Given recent current events, I've been thinking a bit about police states. I've had the opportunity in the last year and a half, to live in a place where people lived under martial law not so long ago. (Martial law was lifted in 1987.)
I don't know much about the experiences of people under martial law, because people are very reticent to talk about it, or politics in general. I asked someone once, why people don't like to talk about politics here, and they said "Because it shows what kind of person you are." I don't know if this is true for everyone, but I thought it was an interesting viewpoint nonetheless.
All of my students and teachers have all been very reluctant to talk about politics. They will a little, I usually have some idea of their political leanings, however, there's always a sense of restraint and figurative (or sometimes literal) looking over one's shoulder before speaking. You just get the sense that someone might be listening, that something might happen to you. And even to me (a relatively privileged outsider) it feels pretty real. I use an American-centric textbook with my adult class, so there's lots of opportunities for political discussion and such. I don't think the authors allowed for teaching it in a place where discussing politics openly among relative strangers is not an option, or at least not a comfortable one.
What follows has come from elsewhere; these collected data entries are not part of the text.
HSE06 gives Mn3Pt5 in P2/m a calculated band-gap energy of 0.0 eV.
WC gives TiCoSi in Pnma (+2% uniaxial strain along [100]) a calculated band-gap energy of 0.0 eV.
vdW-DF gives BaAgPbGa2 in Imm2 a calculated band-gap energy of 0.0 eV.
r2SCAN+D3(BJ) predicts that B4NP2As in Pmm2 (at 3 GPa) has a calculated band-gap energy of 0.0 eV.
HSE06 predicts that RbLiSiF6 in P312 has a calculated band-gap energy of 9.3 eV.
HSE06 predicts that Ba3NiO4 in R-3c (-0.5% biaxial strain in the (0001) plane) has a calculated band-gap energy of 3.4 eV.
HSE12 gives Pb3ZnTe4 in R-3m (on the lattice of Pb3CdTe4) a calculated band-gap energy of 0.6 eV.
PBEsol+SOC gives NdPt2Zn3 in P6/mmm a calculated band-gap energy of 0.0 eV.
First-principles data

| compound | symmetry | system | theory | atomic volume [A^3/atom] | observed |
|---|---|---|---|---|---|
| lithium palladium arsenide LiPdAs | P6₃/mmc | - | r2SCAN | 15.2 | - |
| chromium iron phosphide CrFeP₄ | P2/m | - | r2SCAN | 13.7 | - |
| CuScS2 | Cm | no spin | r2SCAN | 18.4 | CuScS2 (P3m1): volume 18.40 Å³/atom (diffraction) |
| sodium silicide NaSi₆ | Cmcm | - | r2SCAN | 19.0 | - |
| K₃Au₅ intermetallic | P6̄m2 | - | r2SCAN | 25.5 | - |
| pyrochlore Lu₂V₂O₇ | - | - | PBE0 | 11.0 | - |
| YNi2Al5 | Immm | - | PBE | 16.4 | - |
| Nb₅Ni₂Os₁₁ intermetallic | Cmmm | - | r2SCAN | 14.7 | - |
| Cu2TiF8 | P-1 | - | r²SCAN+U | 14.7 | - |
| silver gold fluoride AgAuF₅ | P2/c | - | r2SCAN | 15.8 | - |
| EuBeSiO₄ | I4̄ | - | r2SCAN | 12.4 | - |
| potassium zirconium selenide K₄ZrSe₄ | P4̄2₁c | no spin | PBE | 36.1 | - |
| Tm2Cu3Be | P63/mmc | - | r2SCAN | 15.6 | - |
| lithium copper iron fluoride LiCuFeF₆ | P4₂nm | - | r²SCAN+U | 10.9 | - |
| U₅N₄S | P6₃/mmc | - | r2SCAN | 16.0 | - |
| potassium palladium telluride K₂PdTe | Cmcm | - | r2SCAN | 31.3 | - |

First-principles data

DFT-PBEsol predicts that LaZnSi<sub>2</sub> (P2<sub>1</sub>/m) has an average distance from the Si site to its first coordination shell of 2.446 Å.

DFT-r2SCAN gives VAu<sub>2</sub> (C2/m) a lattice parameter a of 4.834 Å, a lattice constant b of 8.477 Å, a crystal density of 15.27 g cm⁻³, a ⟨d<sub>NN</sub>⟩ of 2.593 Å and a lattice angle β of the conventional cell of 104.3 degrees.

DFT-r2SCAN predicts that V<sub>5</sub>MoFe<sub>4</sub> (P4/mmm) (remark: doubtful) has a minimum optical phonon frequency ω<sub>min</sub> at the Γ point (imaginary modes negative) of 71.86 cm^-1.

DFT-PBEsol predicts that Gd<sub>9</sub>ZnGa<sub>2</sub> (Cmmm) has a net spin moment of 5.60 Bohr magnetons per atom.

PET-OMat-S (machine-learned potential) gives UCuSb<sub>2</sub> (P4/nmm) a ΔH<sub>f</sub> of -0.22 eV per atom.

TM predicts that SrSnS<sub>3</sub> (Pm-3m) has an electronic density of states near the Fermi level (within about 0.2 eV) of 0.402 states/eV per atom.

Stillinger-Weber (force field) predicts that Cd<sub>2</sub>Zn<sub>3</sub>Se<sub>3</sub>Te<sub>2</sub> (R3m) has a minimum optical phonon frequency ω<sub>min</sub> at the Γ point (imaginary modes negative) of 34.53 cm^-1.

DFT-r2SCAN gives Y<sub>3</sub>IrAl<sub>3</sub>SnGe (P-6) (+0.75% uniaxial deformation along [11-20]) an avg. transverse strain ε<sub>T</sub> of -0.169 %.

DFT-r2SCAN predicts that W3Pb (Pm-3n) (+1.5% biaxial strain in the (111) plane, other dimensions held) has a reflectance R at λ = 589 nm of 55.41 %, a refractive index at 589 nm of 4.615, an imaginary part of the refractive index at 589 nm of 3.142, a refractive index at 193 nm of 2.069 and an imaginary part of the refractive index at 193 nm of 2.295.

PET-MAD-S 1.6 (machine-learned potential) gives CsHgAlF<sub>6</sub> (P312) a compression modulus of 34 GPa.

DFT-r2SCAN gives Cr<sub>2</sub>TaHfC<sub>4</sub> (P2/m) (remark: not the ground state) a net spin moment of 0.55 Bohr magnetons per atom.

HSE12s gives Hf<sub>2</sub>Sn<sub>3</sub>S<sub>4</sub>Se<sub>6</sub> (P3m1) a calculated lowest direct bandgap of 1.737 eV.

DFT-HSE06 predicts that Pb<sub>4</sub>Mg<sub>2</sub>Se<sub>5</sub>Te (P-3m1) (with the lattice vectors of Pb<sub>4</sub>Cd<sub>2</sub>Se<sub>5</sub>Te) has a C33 of 79.70 GPa, a C44 of 34.34 GPa, a Hill-averaged Poisson ratio of 0.264, a polycrystalline P-wave velocity of 3.467 km/s, a v<sub>t</sub> (polycrystal) of 1.964 km/s and a Debye temperature from elastic constants of 214.2 K.

DFT-PBEsol gives Sc3CoAg2 (P4/mmm) a net spin moment of 0.07 Bohr magnetons per atom.

PBEsol+DMFT predicts that SrCuMn<sub>2</sub>F<sub>8</sub> (Cmmm) (with the lattice vectors of SrCuFe<sub>2</sub>F<sub>8</sub>) has a largest paramagnetic-state d-shell local moment at long times of 4.903 μ_B and an instantaneous d-shell moment (maximum over sites) of 4.912 μ_B.

DFT-r2SCAN predicts that ZrNiGe (Pnma) (uniaxial ε_[100] = +3%, ε<sub>⊥</sub> = 0) has a ⟨d<sub>NN</sub>⟩ of 2.538 Å, a minimum distance from Ni to its nearest neighbors of 2.416 Å and a longest Ni bond length in the first coordination shell of 3.195 Å.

I'm not saying people aren't interested in politics, most people I've met clearly have opinions. Some people I've met go to rallies and things with very little trepidation. But at the same time, it seems like a lot of views on politics are understood and not necessarily spoken about. Maybe because, people are never sure what might happen. Or maybe what could happen.
So, anyway, police states. Is America a police state yet? I don't think it is, yet. We may not be as free as we think we are, and quite frankly most of America is too busy watching American Idol to care, but I still think the very American sense of entitlement is still fairly free. The average American is may be having our rights stripped from us, but we're not looking over our shoulders, yet. And when we are deprived of the freedom we feel entitled to we feel indignant. Being deprived of rights has not become the status quo, yet. (For those of you who noticed that I have used the word yet four times in one paragraph, congratulations. You have won the Literature Major Close Reading Prize.)
Disclaimer: My observations are, as always, necessarily limited by my status as a (lower) middle class, college educated, light skinned, Northeast Asian American, English speaking person. (Yes, I realize I lack in the realness department.) For those who feel that I am not telling it like it is, please feel free to let me know. I can only tell it like I see it.